After the shock General Election result, what now for housing and planning?

With the Conservatives looking to govern with the support of the Democratic Unionist Party, we could be entering a quiet period for housing and planning policy.

As suggested before the election, turnout proved to be key to the result. Overall turnout increased from 66% to 68% compared to the 2015 General Election, driven by an estimated surge in turnout amongst one particular group of voters – young people. Initial estimates suggest a 58% turnout amongst voters aged 18 to 24, compared to a 44% turnout amongst this group two years ago.

With around 65% of this age group voting Labour, the youth vote surge was enough to gain Jeremy Corbyn’s Party an extra 30 seats, mainly from Conservatives, denying Theresa May an overall majority.

The Prime Minister is now expected to form a new Government with the support of Northern Ireland’s Democratic Unionist Party (DUP), with a Queen’s Speech due on Wednesday setting out its legislative priorities. With DUP support – bearing in mind that Sinn Fein MPs do not take up their seats in the Commons, and the Speaker does not normally vote – Mrs May will have an effective majority of 12 to push her legislation through.

This slim majority suggests a period of calm for housing and planning. Any radical new measures to loosen the planning system to boost housebuilding could be defeated by the opposition of a few backbench Conservatives – and there are plenty of them who are committed to opposing any weakening of planning restrictions.

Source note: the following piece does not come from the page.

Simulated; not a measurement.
{"material": "amorphous Si₅₂Ge₃₄Al₁₄ oxide", "nominal_atomic_percent": {"Al": 4.78, "Ge": 11.6, "O": 65.87, "Si": 17.75}, "how_its_cells_were_made": "The learned potential PET-MAD-S 1.6 cooled 6 melts of about 100 atoms (starting temperature 3900 to 4400 K) at 86 to 96 K/ps, with its pressure corrected to DFT's, to 45% of their starting temperature, and then to 300 K in a few ps. VASP, in r²SCAN+rVV10 without spin, then relaxed each glass's atoms and volume at 0 K. Springs kept the hot anions from pairing. So fast a quench leaves more disorder than a real glass has, and the composition may really crystallise or unmix.", "cell": "Number 2 of 6. One cell's values scatter about the glass's.", "atoms_in_the_cell": {"Al": 6, "Ge": 11, "O": 65, "Si": 17}, "structure": {"method": "A learned potential's quench, last relaxed in r²SCAN+rVV10 by our DFT code.", "cubic_cell_side_angstrom": 11.207, "positions_angstrom": {"Al": [[5.31, 7.6, 1.93], [2.72, 3.7, 9.41], [9.63, 1.24, 2.06], [6.21, 5.62, 4.28], [5.83, 3.26, 9.21], [5.84, 4.87, 7.17]], "Ge": [[4.36, 5.29, 11.14], [2.34, 9.79, 4.58], [5.57, 9.06, 4.52], [2.72, 1.47, 1.65], [10.71, 9.62, 8.54], [7.56, 3.12, 3.05], [5.4, 10.06, 7.61], [7.47, 7.53, 10.64], [0.43, 10.88, 1.42], [9.68, 5.93, 6.08], [9.83, 7.93, 3.92]], "O": [[1.71, 9.35, 2.97], [9.18, 10.02, 7.8], [3.94, 8.64, 1.74], [6.73, 10.6, 8.61], [9.83, 1.73, 5.27], [6.11, 9.27, 6.16], [2.08, 11.2, 0.96], [6.19, 2.11, 10.42], [10.16, 7.02, 0.63], [8.77, 6.18, 7.55], [1.4, 2.56, 1.21], [8.85, 8.93, 2.94], [0.98, 2.67, 4.83], [4.34, 6.84, 10.29], [4.4, 8.83, 8.36], [9.16, 2.83, 2.45], [11.12, 2.36, 9.83], [10.09, 4.35, 5.48], [2.96, 1.51, 3.36], [6.77, 5.22, 5.83], [10.38, 0.78, 0.45], [7.18, 4.79, 3.1], [3.06, 2.21, 8.57], [8.87, 0.88, 9.39], [3.31, 2.15, 5.88], [4.52, 0.33, 7.31], [6.44, 2.25, 1.99], [4.39, 4.28, 9.54], [2.8, 6.96, 3.44], [7.9, 1.02, 6.92], [1.55, 7.32, 1.22], [2.06, 8.37, 5.55], [1.75, 0.09, 5.19], [5.64, 4.24, 0.52], [11.04, 0.44, 2.83], [11.15, 2.75, 7.26], [8.3, 10.91, 4.7], [2.67, 4.49, 11.2], [8.58, 8.88, 10.87], [0.33, 4.98, 1.28], [5.27, 3.02, 7.48], [7.34, 2.23, 4.59], [10.96, 6.87, 3.11], [0.08, 11.0, 9.44], [6.54, 7.75, 9.19], [8.82, 6.85, 4.86], [0.66, 9.2, 7.37], [11.01, 9.41, 0.83], [4.91, 6.23, 7.72], [7.02, 4.45, 8.57], [4.34, 6.04, 1.67], [9.69, 4.22, 8.9], [4.55, 5.05, 4.19], [4.06, 9.91, 4.46], [5.75, 7.41, 3.74], [10.76, 8.92, 5.02], [4.11, 1.99, 0.77], [2.53, 4.42, 2.63], [6.63, 7.39, 0.9], [0.04, 6.72, 6.39], [6.42, 9.87, 3.23], [1.22, 4.38, 8.9], [8.31, 6.05, 10.21], [10.75, 8.27, 9.62], [8.3, 0.15, 2.09]], "Si": [[1.68, 4.13, 1.29], [8.31, 1.19, 5.36], [3.55, 5.57, 3.09], [10.12, 8.45, 11.1], [5.63, 2.59, 0.66], [7.99, 10.3, 3.22], [0.55, 8.22, 6.11], [11.12, 3.5, 8.69], [4.01, 1.88, 7.31], [10.36, 0.97, 10.03], [8.47, 5.25, 8.83], [8.16, 0.02, 8.18], [2.53, 8.1, 2.27], [2.22, 1.62, 4.81], [5.0, 7.36, 8.85], [0.15, 6.56, 1.58], [10.82, 2.91, 5.69]]}}, "density": {"method": "The volume that VASP's r²SCAN+rVV10 gave after the learned potential's quench.", "known_error": "It was 4% from the measured density (root mean square) in 45 oxide glasses and dense films.", "g_per_cm3": 2.92}, "thermal_conductivity": {"method": "Calculated by the harmonic theory of Allen and Feldman, in r²SCAN+rVV10 without spin, by our plane-wave PAW DFT code. That relaxed the cell's atoms again at its volume, to 0.003 eV/Å, and found its force constants by perturbation theory, at 500 eV and Γ. They were interpolated to 4×4×4 wavevectors, with the long-ranged forces of the Born charges. A mode's diffusivity sums its couplings to the others by the heat flux, and we gave that sum's delta function a Gaussian's standard deviation of 1.4 meV, which is four spacings of the lower half of the modes. The modes have Bose–Einstein statistics, and the structure is frozen at every temperature. Anharmonicity, the long free paths of sound waves, any electrons' heat and a film's interfaces are left out.", "known_error": "It usually reads low, and it failed its check on films. For about 55 bulk oxide glasses at room temperature, it gave a median 0.8 of the measured value, and 0.65 to 1.1 for eight in ten. About a quarter of those were measured as diffusivities, which we multiplied by our own heat capacities. For 19 oxide and nitride films the median was 0.8 too, but that range was 0.5 to 1.6, and it predicted the changes between one laboratory's films no better than assuming none. In–Zn and In–Ga–Zn oxides read 0.45 to 0.75, and no oxide of Hf or Zr could be checked. Other temperatures are nearly unchecked, and the cold values can be much lower still, as Si₃N₄'s was at 100 K.", "at_300_k_w_per_m_k": 0.696, "along_x_y_and_z_at_300_k_w_per_m_k": [0.681, 0.667, 0.738], "by_temperature_w_per_m_k": {"100 K": 0.388, "150 K": 0.515, "200 K": 0.596, "250 K": 0.653, "300 K": 0.696, "400 K": 0.755, "500 K": 0.792, "600 K": 0.817}}, "dielectric_response": {"method": "Perturbation theory in r²SCAN+rVV10 by our DFT code, on a shifted 2×2×2 mesh, with the ions' part from the harmonic modes at Γ. One soft mode can dominate that part in a cell.", "known_error": "These weren't themselves checked against measurements. In 356 oxide cells both constants were a median 2% above those of a method in VASP, whose static constant erred by about 25% against measured oxides. That one was 1.6 to 1.8 times too high for five of nine films with much La or Zr, and only 0.4 to 0.6 of the four highest measured constants, those of Nb₂O₅, SrTa₂O₆, LaLuO₃ and a bismuth borate.", "electronic_dielectric_constant": 2.43, "static_dielectric_constant": 5.18, "mean_born_charges_e": {"Al": 2.64, "Ge": 3.24, "O": -1.64, "Si": 3.22}}, "run_times": ["r²SCAN+rVV10 relaxation, perturbation theory with a field and Allen–Feldman sums in our DFT code (99 atoms): 549 s on 16 vCPUs (AMD EPYC)."]}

The ‘English Votes for English Laws’ system, in place since 2015, only increases their influence, as it requires all legalisation affecting just England – including planning – to be approved by a majority of English MPs as well as by the whole House of Commons.

With controversial measures likely to be off the table, new housing policies will have to command wide-ranging support in order to pass into law. Writing in the Daily Telegraph last week, Conservative grandee William Hague said that increased funding for new homes could receive cross-party support, suggesting that:

‘‘all parties agree housing is a national priority. Ministers could convene a cross-party working group, including the new Mayors of big cities, to agree a plan to accelerate new home building across the country by changing regulation, taxes and spending in an agreed way.’’

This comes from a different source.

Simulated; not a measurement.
{"formula": "Sr2MnCmO6", "space_group": "P2_1/c", "property": "orbital make-up of the electronic states", "method": {"name": "r²SCAN+U (U = 1.7 eV on Mn), with Löwdin's projections of the states", "program": "our DFT code", "known_error": "In our tests on eleven compounds of Cr to Ni, VASP's U, which acts on other orbitals than our DFT code's, gave the d states 1 to 9 points more of the valence edge, in one made the lowest empty state another band's, and moved the d states' centre up by up to 0.4 eV and the anion's p down by up to 0.6 in the five where those were compared, while another choice of orbitals often changes a share by 10 to 60% of itself."}, "notes": ["Our DFT code projects the states on free atoms' orbitals, made orthogonal by Löwdin's method, and our own script averages over energy, so counts and shares are approximate.", "A shell's centre is the mean energy of the middle 80% of its filled states, over all its element's atoms, and its marks are the means around their 10% and 90% points. Its count includes its share of the bonds, so a formally empty shell has one too.", "What a shell has below the lowest energy that is counted, as in the 2s bands of N, O and F, is left out, so its count can be short.", "Energies are from the Fermi level, and states are counted down to −12 eV. A shell may have gaps between its marks, so its centre is a mean and needn't be a level. Weight in a distant band can pull a mark far out, and the centre too.", "The U lowers the filled states of the shell that it acts on and raises the empty ones, so these figures depend on its size.", "In reality the 5f states of Cm are much changed by spin–orbit coupling and by correlation, which are left out, so their figures are only a rough guide.", "Densities of states are of both spins, and are converged to about 5%, except beside narrow peaks and in dips. Those at the Fermi level are averaged over about 0.1 eV, so beside a steep edge they take in its tail.", "The rest of the states lies in shells that aren't named, such as most elements' outer s, or in no orbital, as between the atoms. Most metals' empty p shells aren't projected on, so their neighbours' counts and shares take in part of that weight.", "The empty d shell of Sr is projected on for the shares, and not for the counts.", "The d shells of Sr and Cm are wide enough to take in part of the neighbours' states, so their weight in the filled states and at the Fermi level can be too high.", "The remaining notes are on the crystal's structure and ground state.", "Nearly all the compounds of Cm from which the hull is built are copies of like elements' compounds, so a missing competing phase is likelier than usual.", "r²SCAN+U can choose the wrong magnetic order, or give one to a crystal that really has none."], "caution": "The crystal's structure or ground state is in some doubt; see the notes after the results.", "structure": {"cell": {"a": 5.767, "b": 5.731, "c": 9.876, "beta": 125.17}, "sites": [["Sr", "4e", 0.2419, 0.0222, 0.7478], ["Mn", "2a", 0, 0, 0], ["Cm", "2d", 0.5, 0, 0.5], ["O", "4e", 0.1726, 0.2399, 0.4659], ["O", "4e", 0.2229, 0.7096, 0.4657], ["O", "4e", 0.2987, 0.0102, 0.2341]], "relaxed_in": "r²SCAN+U (U = 1.7 eV on Mn)", "starting_structure": "a guess, made by putting other elements into another crystal's structure, with its cell estimated from like compounds, by learned potentials and a fit to DFT's volumes"}, "values": {"filled_shells": {"Mn 3d": {"electrons_per_atom": 4.8, "centre_eV": -4.15, "lower_mark_eV": -5.4, "upper_mark_eV": -1.4}, "Cm 6d": {"electrons_per_atom": 1.5, "centre_eV": -3.35, "lower_mark_eV": -5.0, "upper_mark_eV": -2.1}, "Cm 5f": {"electrons_per_atom": 6.9, "centre_eV": -1.85, "lower_mark_eV": -3.3, "upper_mark_eV": -0.5}, "O 2p": {"electrons_per_atom": 5.0, "centre_eV": -2.66, "lower_mark_eV": -4.7, "upper_mark_eV": -1.0}}, "states_at_the_fermi_level_per_eV_per_atom": 0.31, "mean_states_per_eV_per_atom_in_ranges_from_the_fermi_level": {"−1.5 to 0 eV": 0.68, "−0.3 to 0 eV": 0.35, "0 to 0.3 eV": 0.28, "0 to 1.5 eV": 0.067}, "shares_at_the_fermi_level_percent": {"O 2p": 48, "Cm 5f": 43, "Mn 3d": 4, "Cm 6d": 1, "Sr 4d": 1, "the rest": 4}, "states_at_the_fermi_level_per_eV_per_atom_of_its_element": {"Sr 4d": 0.009, "Mn 3d": 0.12, "Cm 6d": 0.019, "Cm 5f": 1.34, "O 2p": 0.25}}, "ground_state": {"method": "r²SCAN+U", "program": "our DFT code", "energy_above_hull_meV_per_atom": 54, "magnetic_order": "ferromagnetic"}, "notes_on_the_results": {"notes": ["Within 1.5 eV of the Fermi level the density of states, per eV and atom and averaged over about 0.1 eV, is highest (1.22) at −1.30 eV. Unaveraged, it is under 0.002, as in a gap or a very light band, from about +0.52 to +1.62 eV.", "The remaining notes are on the crystal's structure and ground state.", "The electrons with a U may settle in several states, and this is the lowest that a search found in this cell.", "The crystal comes out as a metal with its U, which suits insulators: a U favours moments, and an order of charges or orbitals that would open a gap can be missed."]}, "run_times": {"this_property": ["Our DFT code, r²SCAN+U single point with density of states, 2 runs (20 atoms, 180 k-points, 1,152-point k-mesh for the density of states, spin-polarised): 6.0 to 7.6 min each on 16 vCPUs.", "Of these, the runs added for the analysis of the shells (methods run: r²SCAN+U) used 2.0 vCPU-hours.", "Of these, the runs added for the analysis of the Fermi level (methods run: r²SCAN+U) used 96 vCPU-minutes.", "A calculation may also rest on runs that weren't added for it."]}}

Housing and planning policy may be moving into a new phase, with popular policies – like increased funding for affordable housing – going through (austerity is on the way out apparently), while more controversial measures – like efforts to increase housing land supply in rural areas – gather dust in a Whitehall drawer.

Until the next General Election, that is – and given the parlous nature of Mrs May’s majority, we could be holding another one sooner rather than later.